Best practice K/M-parameters EC pool

blair.bethwaite@xxxxxxxxx (Blair Bethwaite) · Fri, 29 Aug 2014 00:38:58 +1000

Hi Loic,

Thanks for the reply and interesting discussion.

On 26 August 2014 23:25, Loic Dachary <loic at dachary.org> wrote:
> Each time an OSD is lost, there is a 0.001*0.001 = 0.000001% chance that two other disks are lost before recovery. Since the disk that failed initialy participates in 100 PG, that is 0.000001% x 100 = 0.0001% chance that a PG is lost.

Seems okay, so you're just taking the max PG spread as the worst case
(noting as demonstrated with my numbers that the spread could be
lower).

...actually, I could be way off here, but if the chance of any one
disk failing in that time is 0.0001%, then assuming the first failure
has already happened I'd have thought it would be more like:
(0.0001% / 2) * 99 * (0.0001% / 2) * 98
?
As you're essentially calculating the probability of one more disk out
of the remaining 99 failing, and then another out of the remaining 98
(and so on), within the repair window (dividing by the number of
remaining replicas for which the probability is being calculated, as
otherwise you'd be counting their chance of failure in the recovery
window multiple times). And of course this all assumes the recovery
continues gracefully from the remaining replica/s when another failure
occurs...?

Taking your followup correcting the base chances of failure into
account, then that looks like:
99(1/100000 / 2) * 98(1/100000 / 2)
= 9.702e-7
1 in 1030715

I'm also skeptical on the 1h recovery time - at the very least the
issues regarding stalling client ops come into play here and may push
the max_backfills down for operational reasons (after all, you can't
have a general purpose volume storage service that periodically spikes
latency due to normal operational tasks like recoveries).

> Or the entire pool if it is used in a way that loosing a PG means loosing all data in the pool (as in your example, where it contains RBD volumes and each of the RBD volume uses all the available PG).

Well, there's actually another whole interesting conversation in here
- assuming a decent filesystem is sitting on top of those RBDs it
should be possible to get those filesystems back into working order
and identify any lost inodes, and then, if you've got one you can
recover from tape backup. BUT, if you have just one pool for these
RBDs spread over the entire cluster then the amount of work to do that
fsck-ing is quickly going to be problematic - you'd have to fsck every
RBD! So I wonder if there is cause for partitioning large clusters
into multiple pools, so that such a failure would (hopefully) have a
more limited scope. Backups for DR purposes are only worth having (and
paying for) if the DR plan is actually practical.

> If the pool is using at least two datacenters operated by two different organizations, this calculation makes sense to me. However, if the cluster is in a single datacenter, isn't it possible that some event independent of Ceph has a greater probability of permanently destroying the data ? A month ago I lost three machines in a Ceph cluster and realized on that occasion that the crushmap was not configured properly and that PG were lost as a result. Fortunately I was able to recover the disks and plug them in another machine to recover the lost PGs. I'm not a system administrator and the probability of me failing to do the right thing is higher than normal: this is just an example of a high probability event leading to data loss. In other words, I wonder if this 0.0001% chance of losing a PG within the hour following a disk failure matters or if it is dominated by other factors. What do you think ?

I wouldn't expect that number to be dominated by the chances of
total-loss/godzilla events, but I'm no datacentre reliability guru (at
least we don't have Godzilla here in Melbourne yet anyway). I couldn't
very quickly find any stats on "one-in-one-hundred year" events that
might actually destroy a datacentre. Availability is another question
altogether, which you probably know the Uptime Institute has specific
figures for tiers 1-4. But in my mind you should expect datacentre
power outages as an operational (rather than disaster) event, and
you'd want your Ceph cluster to survive them unscathed. If that
Copysets paper mentioned a while ago has any merit (see
http://hackingdistributed.com/2014/02/14/chainsets/ for more on that),
then it seems like the chances of drive loss following an availability
event are much higher than normal.

-- 
Cheers,
~Blairo

TASKS TO CARRY OUT:
• a. Consult the message on K/M-parameters for an EC pool and answer these points briefly:
(i) On what date did Loic Dachary write the message that is quoted first?
(ii) Which setting may be pushed down for operational reasons?
(iii) Which body is said to have specific figures for tiers 1-4?
• b. For each statement, indicate with yes or no whether it agrees with the message on K/M-parameters for an EC pool, and quote the words that decide the matter.
(i) The writer of the reply fully trusts the recovery time of 1h.
(ii) Loic Dachary was able to recover the disks after losing three machines in a Ceph cluster.
(iii) The writer of the reply holds that datacentre power outages should be expected as a disaster event.

SUPPLIED DATA:

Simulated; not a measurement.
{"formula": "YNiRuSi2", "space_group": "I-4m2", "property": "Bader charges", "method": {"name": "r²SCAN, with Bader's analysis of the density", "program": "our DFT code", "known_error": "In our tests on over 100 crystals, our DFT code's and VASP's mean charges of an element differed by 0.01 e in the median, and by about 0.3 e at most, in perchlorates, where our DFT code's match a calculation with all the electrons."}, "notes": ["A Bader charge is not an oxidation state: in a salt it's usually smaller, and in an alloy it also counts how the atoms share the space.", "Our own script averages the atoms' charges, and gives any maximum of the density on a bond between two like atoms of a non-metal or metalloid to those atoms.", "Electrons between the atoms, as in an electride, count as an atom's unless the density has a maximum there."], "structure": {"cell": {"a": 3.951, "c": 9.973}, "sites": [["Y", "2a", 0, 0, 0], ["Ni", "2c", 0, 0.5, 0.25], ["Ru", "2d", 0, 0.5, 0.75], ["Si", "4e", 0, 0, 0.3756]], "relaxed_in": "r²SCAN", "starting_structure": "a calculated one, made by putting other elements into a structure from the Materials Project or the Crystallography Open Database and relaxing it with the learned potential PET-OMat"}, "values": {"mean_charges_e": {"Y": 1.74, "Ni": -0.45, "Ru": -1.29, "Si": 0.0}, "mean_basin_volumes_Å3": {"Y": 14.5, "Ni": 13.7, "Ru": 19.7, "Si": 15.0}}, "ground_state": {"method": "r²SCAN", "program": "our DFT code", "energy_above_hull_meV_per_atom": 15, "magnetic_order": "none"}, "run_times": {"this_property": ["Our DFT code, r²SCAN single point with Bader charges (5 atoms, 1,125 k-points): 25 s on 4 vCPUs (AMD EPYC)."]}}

RESPONSE LIST:
• a.
(i) 26 August 2014
(ii) max_backfills
(iii) The Uptime Institute

• b.
(i) No: "I'm also skeptical on the 1h recovery time"
(ii) Yes: "Fortunately I was able to recover the disks"
(iii) No: "as an operational (rather than disaster) event"